The Coming Savings Meltdown

By Michael Hudson

July 30, 2019 "Information Clearing House" -  Debts that can’t be paid, won’t be. That point inevitably arrives on the liabilities side of the economy’s balance sheet.

But what of the asset side? One person’s debt is a creditor’s claim for payment. This is defined as “savings,” even though banks simply create credit endogenously on their own computers without needing any prior savings. When debts can’t be paid and debtors default, what happens to these creditors?

As President Obama showed, banks and bondholders can be bailed out by new Federal Reserve money creation. That is what the $4.6 trillion in Quantitative Easing since 2008 was all about. The Fed has spent the last few years supporting stock market prices (and holding down gold prices) by manipulating the forward option markets.

But this artificial life support to keep the debt overhead afloat is nearing the reality of the debt wall. The European Central Bank has almost run out of available euro-bonds to buy. The new fallback position to keep the increasingly zombified U.S. and Eurozone financial markets afloat is to experiment with negative interest rates.

Writing down savings by a few percentage points helps bring the glut of creditor claims marginally back towards balancing bank deposits with the ability of debtors to pay. But such marginal moves are rarely sufficient. A quantum leap is needed.

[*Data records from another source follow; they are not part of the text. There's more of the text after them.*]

Q: What does PBEsol give for NbWC in P3m1?
A: The elastic constant C13 is 180.3 GPa, the elastic constant C33 is 510.4 GPa, the elastic constant C44 is 139.8 GPa, the Poisson's ratio (Hill average) is 0.262, the longitudinal speed of sound in a polycrystal is 6.343 km/s and the transverse speed of sound in a polycrystal is 3.601 km/s.

Q: What does PET-OMAD-S (machine-learned potential) give for LiPtO6Cl in P312 (remark: without LO-TO splitting)?
A: The highest zone-center phonon frequency is 710 cm⁻¹.

Q: What does r2SCAN+rVV10 give for Pt2Ni2SiGe3 in Pm (+3% biaxial strain in the (001) plane)?
A: The calculated band gap is 0.00 eV.

Q: What does PBEsol give for tetragonal Nb4N3 (biaxial ε_∥ = +2%, (001) plane)?
A: The density of states within about 0.2 eV of the Fermi level is 0.421 states/eV per atom, the energy relative to the unstrained cell is 18.83 meV/atom and the mean in-plane stress, positive in tension is 12.67 GPa.

Task: estimate the MACE-MPA-0 (machine-learned potential) result for NiTe in P63/mmc (on the lattice of PdTe).
Answer: lowest optical phonon at the zone centre (negative if imaginary) 73.99 cm⁻¹

Task: estimate the r²SCAN result for Sc3GaN4 in P4/mmm (+3.6% shear strain between [100] and [001]).
Answer: calculated smallest direct gap 0.548 eV

Q: What does PBE+U give for Mn3AsO4F3 in R3?
A: The net magnetic moment is 0.00 μB per atom.

Q: What does HSE06@PBE give for InAlN2 in P3m1?
A: The calculated band gap is 1.24 eV.
As measured, Al0.5In0.5N (alloy, wurtzite, P63mc) has an optical gap of 2.56 eV (film, sputtered on sapphire, degenerate n-type 10^20-10^21 cm-3, Burstein-Moss shifted).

Calculated properties

When the Ge_{Si}-C_{i} complex in silicon (charge +1, spin 1/2, about Cs symmetry, nucleus: C with 3 Si at 1.77 to 1.85 Å, part of the defect and with the most spin) is calculated with DD-PBE0 on HSE06 geometries (remark: sensitive to the k-mesh), the Voronoi spin population of the atom is 0.464 electrons.
We ran HSE on an Ag_{Si} center in alpha-quartz silicon dioxide (P3_221, #154) (charge -2, spin 1/2, about C2 symmetry, nucleus: Si with 4 O at 1.56 to 1.65 Å, 3.16 Å from the atom with the most spin, mean of 2 alike) and found that its Voronoi spin population of the atom is 0.004 electrons, its l = 1 component of the spin population in the atom's PAW sphere is 0.001 electrons and its d-orbital spin population in the atom's PAW sphere is 0.003 electrons.
When a Si_{Hf} center in polar orthorhombic hafnia (Pca2_1, #29) (charge -1, spin 1/2, about C1 symmetry, nucleus: O with 1 Si at 1.68 Å and 2 Hf at 2.17 to 2.22 Å, 1.68 Å from the atom with the most spin) is calculated with r²SCAN on HSE06 geometries (remark: the electron may be partly the host's own), the Voronoi spin population of the atom is 0.064 electrons.
We ran PBEsol on HSE06 geometries on the C_{N}-Ge_{Si} complex in β-silicon nitride (charge 0, spin 1/2, on the N site with 3 Si at a mean 1.73 Å, about Cs symmetry, nucleus: Si with 4 N at 1.72 to 1.75 Å, 3.45 Å from the atom with the most spin, mean of 2 alike) and found that its Voronoi spin population of the atom is 0.001 electrons.
When a Vac_{In} center in indium(III) phosphide (charge -2, spin 1/2, about C3v symmetry, nucleus: In with 4 P at 2.51 to 2.59 Å, 4.9 Å from the atom with the most spin, mean of 6 alike) is calculated with DD-PBE0 on HSE06 geometries, the Voronoi spin population of the atom is 0.000 electrons.
When O on C's site next to a vacancy of C in 4H-SiC (P63mc) (4H polytype, charge -1, spin 1/2, on the hexagonal site of C and the quasi-cubic site of C, about Cs symmetry, nucleus: Si with 4 C at 1.88 to 1.92 Å, 4.15 Å from the atom with the most spin) is calculated with DD-PBE0 on HSE06 geometries, the Voronoi spin population of the atom is 0.007 electrons.
When an O_{i} center in monoclinic zirconium dioxide (charge +1, spin 1/2, about C1 symmetry, nucleus: Zr with 8 O at 2.10 to 2.30 Å, 2.19 Å from the atom with the most spin) is calculated with HSE (remark: this charge is never the stable one), the Voronoi spin population of the atom is -0.013 electrons, the PAW-sphere s spin population of the atom is -0.002 electrons, the l = 1 component of the spin population in the atom's PAW sphere is -0.001 electrons and the d-orbital spin population in the atom's PAW sphere is -0.010 electrons.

1. single N-for-O substitution in an amorphous oxide with cation composition In:Ga:Zn = 4:2:3, mean over sites, Fermi level at the conduction band minimum, against ½N2 and ½O2: r2SCAN (remark: a learned potential made the glass; not checked against measurements, and a related check on crystals missed; a single hole may be bound too weakly) defect formation energy E^f[X^q] for q = 0 4.60 eV
2. cyclo[C(C(C)(CH3))CCC(CH2)CHCH](ads) on Ru(0001): RPBE//rev-vdW-DF2 (remark: the same calculation in rev-vdW-DF2 missed its lab check) E_form using CH4 gas and H2 gas as references 12.30 eV
3. CCHCHC(O)CHC adsorbate on Rh(111): RPBE//rev-vdW-DF2 (remark: the same calculation in rev-vdW-DF2 missed its lab check) E_form (ref. CH4(g), H2O(g), H2(g)) 9.24 eV
4. Ti(cyclo[CCHCHCHCH])(N(CH3)2)3 adsorbed on Si-terminated C54-TiSi2(111): rev-vdW-DF2 (remark: this method missed its lab check; the surface itself rearranges) energy of formation from Ti(s), CH4(g), NH3(g) and H2(g) 8.38 eV
5. TiH(NH)F adsorbate on the N/Ti-terminated TiN(100) facet: RPBE//rev-vdW-DF2 (remark: the same calculation in rev-vdW-DF2 missed its lab check) energy of formation from Ti(s), HF(g), NH3(g) and H2(g) -2.26 eV
6. dmap adsorbed on Ni/Si-terminated NiSi(010) (axes b < a < c), dmap: 1-dimethylamino-2-propoxide: optB88-vdW//rev-vdW-DF2 (remark: the same calculation in rev-vdW-DF2 missed its lab check) formation energy ΔE_f with respect to gaseous CH4, H2O, NH3 and H2 2.19 eV
7. F on O's site in amorphous In-Ga-Zn oxide (In:Ga:Zn = 2:1:1), at an O site originally bonded to Ga at 1.84 Å, Zn at 1.86 Å, In at 2.14 Å, Fermi level at the conduction band minimum, against ½F2 and ½O2: r2SCAN (remark: a learned potential made the glass; not checked against measurements; one site in one model; includes a lasting rearrangement of the glass) defect formation energy E^f[X^q] for q = +1 -1.49 eV
8. peroxo defect of charge +2 arising from hole self-trapping in noncrystalline Ga-Zn oxide (Ga:Zn molar ratio 1:5), on atoms within a few Å of an O site at the top of the valence band, originally bonded to Zn at 1.91 Å, Zn at 1.92 Å, Zn at 2.06 Å, Zn at 2.08 Å, Fermi level at the conduction band minimum, against the perfect film: HISS (remark: a learned potential made the glass; not checked against measurements, and a related check on crystals missed; one site in one model) defect formation energy E^f[X^q] for q = +2 5.18 eV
According to r²SCAN+U, Mo4Gd4O11 (space group Pbam) has a shear modulus of elasticity of 58.6 GPa, a Young modulus of 153 GPa, a transverse contraction ratio of 0.31, a mass per unit volume of 7.65 g/cm³, a bulk modulus of 132 GPa and a universal anisotropy index A^U of 0.43.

DFT results

With HSE, we obtain for Tl8V2O9 (R-3m) a theoretical E_g^dir of 2.26 eV. Calculations on MoLa3N5 (I4/mcm, #140) with HSE yield a theoretical E_g^dir of 1.54 eV. In the lab, BaPo (Fm-3m) shows a density of 6.3 g/cm³ (halite type). With HSEsol, we obtain for BaPo (Fm-3m) a theoretical E_g^dir of 2.43 eV, a crystallographic density D_x of 6.43 g/cm3 and a ΔE vs. competing phases of -271 meV atom⁻¹. With HSE, we obtain for NbKO3 (Ima2, #46) a theoretical E_g^dir of 5.02 eV. Calculations on H3OCaF3 (R3c, #161) with GGA-PBE yield a theoretical E_g^dir of 6.91 eV. With r²SCAN, we obtain for RaLa2U2O10 (R-3m) a theoretical E_g^dir of 1.98 eV. Calculations on HfAu2CdO4 (P2/m, #10) with HSE06+D3 yield a theoretical E_g^dir of 2.79 eV, a crystallographic density D_x of 10.55 g/cm3 and a ΔE vs. competing phases of 149 meV atom⁻¹. Calculations on TaAcO4 (Cmc2_1, #36) with HSE yield a theoretical E_g^dir of 4.84 eV. Calculations on WAg2S4 (P-42c, #112) with r²SCAN yield a theoretical E_g^dir of 1.64 eV. With r²SCAN+rVV10, we obtain for MnCaNH (P4/nmm, #129) a theoretical E_g^dir of 1.21 eV. Calculations on PbHfS3 (Pnma) with HSE yield a theoretical E_g^dir of 2.17 eV. With HSE, we obtain for MgCaBaTe3 (Cmcm, #63) a theoretical E_g^dir of 2.35 eV. As measured, BaY2NiO5 (Immm) has a band gap of 2.3 eV (photoemission and inverse photoemission). Calculations on BaY2NiO5 (Immm) with r²SCAN yield a theoretical E_g^dir of 2.20 eV. Calculations on Be2NbH9 (P1, #1) with HSE yield a theoretical E_g^dir of 4.25 eV. Calculations on BeLi2F4 (Cmcm, #63) with HSE yield a theoretical E_g^dir of 10.34 eV. With HSE, we obtain for CuSi2P3 (Cc, #9) a theoretical E_g^dir of 0.98 eV. With HSE, we obtain for K2CuAuCl6 (C2/m) a theoretical E_g^dir of 0.60 eV. Calculations on AlInSiSe4 (I-4, #82) with HSE yield a theoretical E_g^dir of 2.47 eV. Calculations on PbCs2F6 (P-3m1, #164) with r²SCAN+rVV10 yield a theoretical E_g^dir of 4.57 eV. When BeSiN2 (wurtzite, P63mc) is measured, the density is 3.24 g/cm³ (X-ray density). With HSE, we obtain for BeSiN2 (Cm, #8) a theoretical E_g^dir of 6.14 eV, a crystallographic density D_x of 3.25 g/cm3 and a ΔE vs. competing phases of 41 meV atom⁻¹. With HSE, we obtain for KSbSeS (P1, #1) a theoretical E_g^dir of 1.85 eV. With HSE, we obtain for AgBS2 (I-42d, #122) a theoretical E_g^dir of 3.14 eV. Calculations on LaKCs2Cl6 (R-3, #148) with r²SCAN0 yield a theoretical E_g^dir of 7.73 eV, a crystallographic density D_x of 2.94 g/cm3 and a ΔE vs. competing phases of 20 meV atom⁻¹. With r²SCANh, we obtain for HgLa3NaO6 (R-3c, #167) a theoretical E_g^dir of 3.96 eV, a theoretical band gap in the presence of spin-orbit coupling of 3.59 eV, a crystallographic density D_x of 7.30 g/cm3 and a ΔE vs. competing phases of 148 meV atom⁻¹.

Calculated properties

Ba2Cu2HfS5 (C2/m) by r2SCAN+rVV10 => E$_{form}$ -1.74 eV/atom
HfPd2Cu (P4/mmm) by mBEEF => E$_{form}$ -0.56 eV/atom
NaGaHfTe4 (Cm) by OFR2 (remark: doubtful: it includes the strain energy of another functional's geometry) => E$_{form}$ -0.65 eV/atom
tetragonal Ba$_2$CuH$_6$ (I4/mmm) by OFR2 => E$_{form}$ -0.39 eV/atom
monoclinic Mo$_2$V (P2$_1$/m) by MS0 => E$_{form}$ -0.11 eV/atom
tetragonal Ca$_2$CdGe$_3$Pt$_4$ (P-4m2) by r²SCAN => E$_{form}$ -0.78 eV/atom
cubic TaTiW$_2$ (Fm-3m) by RPA@r2SCAN => E$_{form}$ 0.03 eV/atom
orthorhombic Co$_2$RuSi$_3$Ti$_3$ (Amm2) by BLYP => E$_{form}$ -0.64 eV/atom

At the DFT (LDA) level, rock-salt carborundum (Fm-3m) (remark: doubtful: it includes the strain energy of another functional's geometry) shows an energy relative to the P3m1 phase of 673.7 meV atom⁻¹. At the DFT-PBE level, ordered In0.5Al0.5N (I-42d) shows an energy relative to the P3m1 phase of -91.79 meV atom⁻¹. At the DFT (LDA) level, wurtzite Si0.5Ge0.5 (P6_3mc) (remark: doubtful: it includes the strain energy of another functional's geometry) shows an energy relative to the P3m1 phase of 1.08 meV atom⁻¹. According to revTPSS, ordered Mg0.75Zn0.25O (P4/mmm) (remark: doubtful: it includes the strain energy of another functional's geometry) has an energy relative to the P3m1 phase of -106.1 meV atom⁻¹.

Computed values

Y$_2$PtZrO$_6$ (space group Cm) | HSE06 | theoretical bandgap: 3.2 eV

Governments have long followed a basic guideline when faced with a need to devalue their currencies (for instance, as the dollar was devalued against gold in 1933). Nothing is worse for a politician or central banker than to be overly shy when it comes to devaluation. The motto is, “Always depreciate to access.” That means at lest 25 percent, often a third when a basic structural adjustment is needed.

The recent experiment in negative interest rates writing down savings as a necessary compliment to the inevitable debt writedowns means that financial policy makes are beginning to fact the hitherto unthinkable fact that many zombie companies and debtors have no foreseeable means of paying the amounts that they owe on paper.